§ Required action
Return precisely the opening lines of the listing below, ending with the line that contains "Simulated; not a measurement.".

§ The data
★ ★ ★ ★ ★

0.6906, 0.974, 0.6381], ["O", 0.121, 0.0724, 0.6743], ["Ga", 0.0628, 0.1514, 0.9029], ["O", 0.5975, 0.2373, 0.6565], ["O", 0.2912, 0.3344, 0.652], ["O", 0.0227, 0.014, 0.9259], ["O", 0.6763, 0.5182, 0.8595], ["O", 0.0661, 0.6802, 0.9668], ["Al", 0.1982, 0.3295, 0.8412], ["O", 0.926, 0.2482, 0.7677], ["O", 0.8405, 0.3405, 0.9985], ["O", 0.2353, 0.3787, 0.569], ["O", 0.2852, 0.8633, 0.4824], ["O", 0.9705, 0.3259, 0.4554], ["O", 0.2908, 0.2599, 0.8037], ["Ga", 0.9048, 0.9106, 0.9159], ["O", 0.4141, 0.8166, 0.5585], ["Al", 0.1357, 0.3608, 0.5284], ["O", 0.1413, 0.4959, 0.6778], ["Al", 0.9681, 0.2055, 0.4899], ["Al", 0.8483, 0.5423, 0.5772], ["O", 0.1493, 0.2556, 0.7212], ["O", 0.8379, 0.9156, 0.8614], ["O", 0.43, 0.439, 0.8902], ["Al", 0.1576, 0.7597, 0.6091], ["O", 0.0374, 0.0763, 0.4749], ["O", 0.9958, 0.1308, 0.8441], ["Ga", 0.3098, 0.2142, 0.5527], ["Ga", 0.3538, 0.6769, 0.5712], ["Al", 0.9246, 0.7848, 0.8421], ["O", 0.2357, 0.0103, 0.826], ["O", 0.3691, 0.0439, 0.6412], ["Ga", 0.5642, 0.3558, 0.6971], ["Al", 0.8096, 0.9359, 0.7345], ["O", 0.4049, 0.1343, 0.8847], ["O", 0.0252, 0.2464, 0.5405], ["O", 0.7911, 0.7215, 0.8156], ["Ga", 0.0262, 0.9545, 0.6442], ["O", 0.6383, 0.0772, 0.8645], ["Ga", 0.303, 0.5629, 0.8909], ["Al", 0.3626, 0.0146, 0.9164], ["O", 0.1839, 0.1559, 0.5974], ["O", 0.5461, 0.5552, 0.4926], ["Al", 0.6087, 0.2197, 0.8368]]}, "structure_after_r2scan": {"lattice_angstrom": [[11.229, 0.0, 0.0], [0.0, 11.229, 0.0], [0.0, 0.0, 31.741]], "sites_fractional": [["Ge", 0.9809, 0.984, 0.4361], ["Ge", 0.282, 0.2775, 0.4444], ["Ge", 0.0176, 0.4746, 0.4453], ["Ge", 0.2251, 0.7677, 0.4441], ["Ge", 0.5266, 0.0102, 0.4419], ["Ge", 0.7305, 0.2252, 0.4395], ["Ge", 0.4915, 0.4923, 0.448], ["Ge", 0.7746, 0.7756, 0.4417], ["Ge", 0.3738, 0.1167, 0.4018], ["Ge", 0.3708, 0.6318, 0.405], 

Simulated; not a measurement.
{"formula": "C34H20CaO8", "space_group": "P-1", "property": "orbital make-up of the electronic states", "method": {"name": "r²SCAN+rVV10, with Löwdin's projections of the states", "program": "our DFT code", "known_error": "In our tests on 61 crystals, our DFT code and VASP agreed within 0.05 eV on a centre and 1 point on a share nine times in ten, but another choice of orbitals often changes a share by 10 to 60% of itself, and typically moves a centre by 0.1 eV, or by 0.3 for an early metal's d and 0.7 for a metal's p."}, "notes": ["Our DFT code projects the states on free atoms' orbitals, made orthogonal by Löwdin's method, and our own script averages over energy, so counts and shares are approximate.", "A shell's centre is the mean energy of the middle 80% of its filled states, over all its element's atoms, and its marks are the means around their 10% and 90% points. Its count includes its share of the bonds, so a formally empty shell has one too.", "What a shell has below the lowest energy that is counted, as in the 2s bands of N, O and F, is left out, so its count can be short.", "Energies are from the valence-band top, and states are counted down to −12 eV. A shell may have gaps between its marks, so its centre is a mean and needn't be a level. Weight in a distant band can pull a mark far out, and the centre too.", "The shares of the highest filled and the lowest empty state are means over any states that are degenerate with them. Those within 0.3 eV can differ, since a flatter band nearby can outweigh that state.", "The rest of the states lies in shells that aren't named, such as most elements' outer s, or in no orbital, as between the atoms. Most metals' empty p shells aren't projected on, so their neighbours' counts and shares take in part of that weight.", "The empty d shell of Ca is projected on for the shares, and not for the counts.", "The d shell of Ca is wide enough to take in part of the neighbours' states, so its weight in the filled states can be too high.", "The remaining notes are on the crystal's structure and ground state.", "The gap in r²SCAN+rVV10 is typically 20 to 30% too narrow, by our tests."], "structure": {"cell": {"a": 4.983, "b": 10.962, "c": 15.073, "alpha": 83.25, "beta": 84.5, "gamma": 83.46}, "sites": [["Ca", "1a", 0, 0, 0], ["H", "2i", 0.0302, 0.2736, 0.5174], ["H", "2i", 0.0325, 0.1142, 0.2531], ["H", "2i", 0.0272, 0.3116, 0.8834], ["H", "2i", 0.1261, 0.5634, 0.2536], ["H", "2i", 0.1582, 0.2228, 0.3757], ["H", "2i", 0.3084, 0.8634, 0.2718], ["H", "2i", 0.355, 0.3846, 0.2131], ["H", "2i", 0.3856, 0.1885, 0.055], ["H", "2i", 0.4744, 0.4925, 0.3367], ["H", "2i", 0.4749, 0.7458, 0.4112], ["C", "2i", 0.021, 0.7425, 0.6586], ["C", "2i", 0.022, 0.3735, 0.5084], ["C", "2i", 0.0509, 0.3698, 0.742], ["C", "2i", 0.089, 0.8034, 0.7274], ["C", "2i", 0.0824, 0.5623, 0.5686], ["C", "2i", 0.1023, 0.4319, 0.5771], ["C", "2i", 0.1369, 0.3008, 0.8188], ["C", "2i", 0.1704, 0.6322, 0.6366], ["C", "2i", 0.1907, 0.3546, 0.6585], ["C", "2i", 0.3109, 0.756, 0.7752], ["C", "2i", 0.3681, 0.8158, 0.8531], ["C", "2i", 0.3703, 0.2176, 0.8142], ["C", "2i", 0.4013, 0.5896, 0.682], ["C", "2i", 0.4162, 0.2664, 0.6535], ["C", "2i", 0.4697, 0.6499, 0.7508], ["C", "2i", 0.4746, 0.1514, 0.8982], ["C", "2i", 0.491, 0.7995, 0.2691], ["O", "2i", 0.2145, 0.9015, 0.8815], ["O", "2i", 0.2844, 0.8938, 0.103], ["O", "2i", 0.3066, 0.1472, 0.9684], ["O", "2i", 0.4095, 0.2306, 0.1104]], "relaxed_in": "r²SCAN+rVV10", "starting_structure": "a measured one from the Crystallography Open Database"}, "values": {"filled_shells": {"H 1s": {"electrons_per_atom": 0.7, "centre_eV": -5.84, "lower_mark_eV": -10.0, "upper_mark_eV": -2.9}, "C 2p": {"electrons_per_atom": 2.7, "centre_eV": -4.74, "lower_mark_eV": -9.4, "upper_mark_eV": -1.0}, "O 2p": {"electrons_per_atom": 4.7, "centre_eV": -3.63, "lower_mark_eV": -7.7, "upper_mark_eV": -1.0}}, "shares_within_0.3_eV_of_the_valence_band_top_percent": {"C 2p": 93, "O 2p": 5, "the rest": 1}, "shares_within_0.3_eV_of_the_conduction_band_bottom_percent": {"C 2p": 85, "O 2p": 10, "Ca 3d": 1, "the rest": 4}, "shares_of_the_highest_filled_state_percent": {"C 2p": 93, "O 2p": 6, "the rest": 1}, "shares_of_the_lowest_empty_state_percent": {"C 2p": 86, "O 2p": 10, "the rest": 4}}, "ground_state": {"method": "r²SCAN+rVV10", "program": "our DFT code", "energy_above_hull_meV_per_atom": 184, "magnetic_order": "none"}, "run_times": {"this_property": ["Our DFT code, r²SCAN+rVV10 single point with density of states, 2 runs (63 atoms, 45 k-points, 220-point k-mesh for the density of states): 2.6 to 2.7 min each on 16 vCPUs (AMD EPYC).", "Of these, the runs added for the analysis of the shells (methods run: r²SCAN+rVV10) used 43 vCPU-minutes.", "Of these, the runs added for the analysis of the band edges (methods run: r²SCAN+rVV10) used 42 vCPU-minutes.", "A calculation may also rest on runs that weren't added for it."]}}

★ ★ ★ ★ ★

§ Result
0.6906, 0.974, 0.6381], ["O", 0.121, 0.0724, 0.6743], ["Ga", 0.0628, 0.1514, 0.9029], ["O", 0.5975, 0.2373, 0.6565], ["O", 0.2912, 0.3344, 0.652], ["O", 0.0227, 0.014, 0.9259], ["O", 0.6763, 0.5182, 0.8595], ["O", 0.0661, 0.6802, 0.9668], ["Al", 0.1982, 0.3295, 0.8412], ["O", 0.926, 0.2482, 0.7677], ["O", 0.8405, 0.3405, 0.9985], ["O", 0.2353, 0.3787, 0.569], ["O", 0.2852, 0.8633, 0.4824], ["O", 0.9705, 0.3259, 0.4554], ["O", 0.2908, 0.2599, 0.8037], ["Ga", 0.9048, 0.9106, 0.9159], ["O", 0.4141, 0.8166, 0.5585], ["Al", 0.1357, 0.3608, 0.5284], ["O", 0.1413, 0.4959, 0.6778], ["Al", 0.9681, 0.2055, 0.4899], ["Al", 0.8483, 0.5423, 0.5772], ["O", 0.1493, 0.2556, 0.7212], ["O", 0.8379, 0.9156, 0.8614], ["O", 0.43, 0.439, 0.8902], ["Al", 0.1576, 0.7597, 0.6091], ["O", 0.0374, 0.0763, 0.4749], ["O", 0.9958, 0.1308, 0.8441], ["Ga", 0.3098, 0.2142, 0.5527], ["Ga", 0.3538, 0.6769, 0.5712], ["Al", 0.9246, 0.7848, 0.8421], ["O", 0.2357, 0.0103, 0.826], ["O", 0.3691, 0.0439, 0.6412], ["Ga", 0.5642, 0.3558, 0.6971], ["Al", 0.8096, 0.9359, 0.7345], ["O", 0.4049, 0.1343, 0.8847], ["O", 0.0252, 0.2464, 0.5405], ["O", 0.7911, 0.7215, 0.8156], ["Ga", 0.0262, 0.9545, 0.6442], ["O", 0.6383, 0.0772, 0.8645], ["Ga", 0.303, 0.5629, 0.8909], ["Al", 0.3626, 0.0146, 0.9164], ["O", 0.1839, 0.1559, 0.5974], ["O", 0.5461, 0.5552, 0.4926], ["Al", 0.6087, 0.2197, 0.8368]]}, "structure_after_r2scan": {"lattice_angstrom": [[11.229, 0.0, 0.0], [0.0, 11.229, 0.0], [0.0, 0.0, 31.741]], "sites_fractional": [["Ge", 0.9809, 0.984, 0.4361], ["Ge", 0.282, 0.2775, 0.4444], ["Ge", 0.0176, 0.4746, 0.4453], ["Ge", 0.2251, 0.7677, 0.4441], ["Ge", 0.5266, 0.0102, 0.4419], ["Ge", 0.7305, 0.2252, 0.4395], ["Ge", 0.4915, 0.4923, 0.448], ["Ge", 0.7746, 0.7756, 0.4417], ["Ge", 0.3738, 0.1167, 0.4018], ["Ge", 0.3708, 0.6318, 0.405], 

Simulated; not a measurement.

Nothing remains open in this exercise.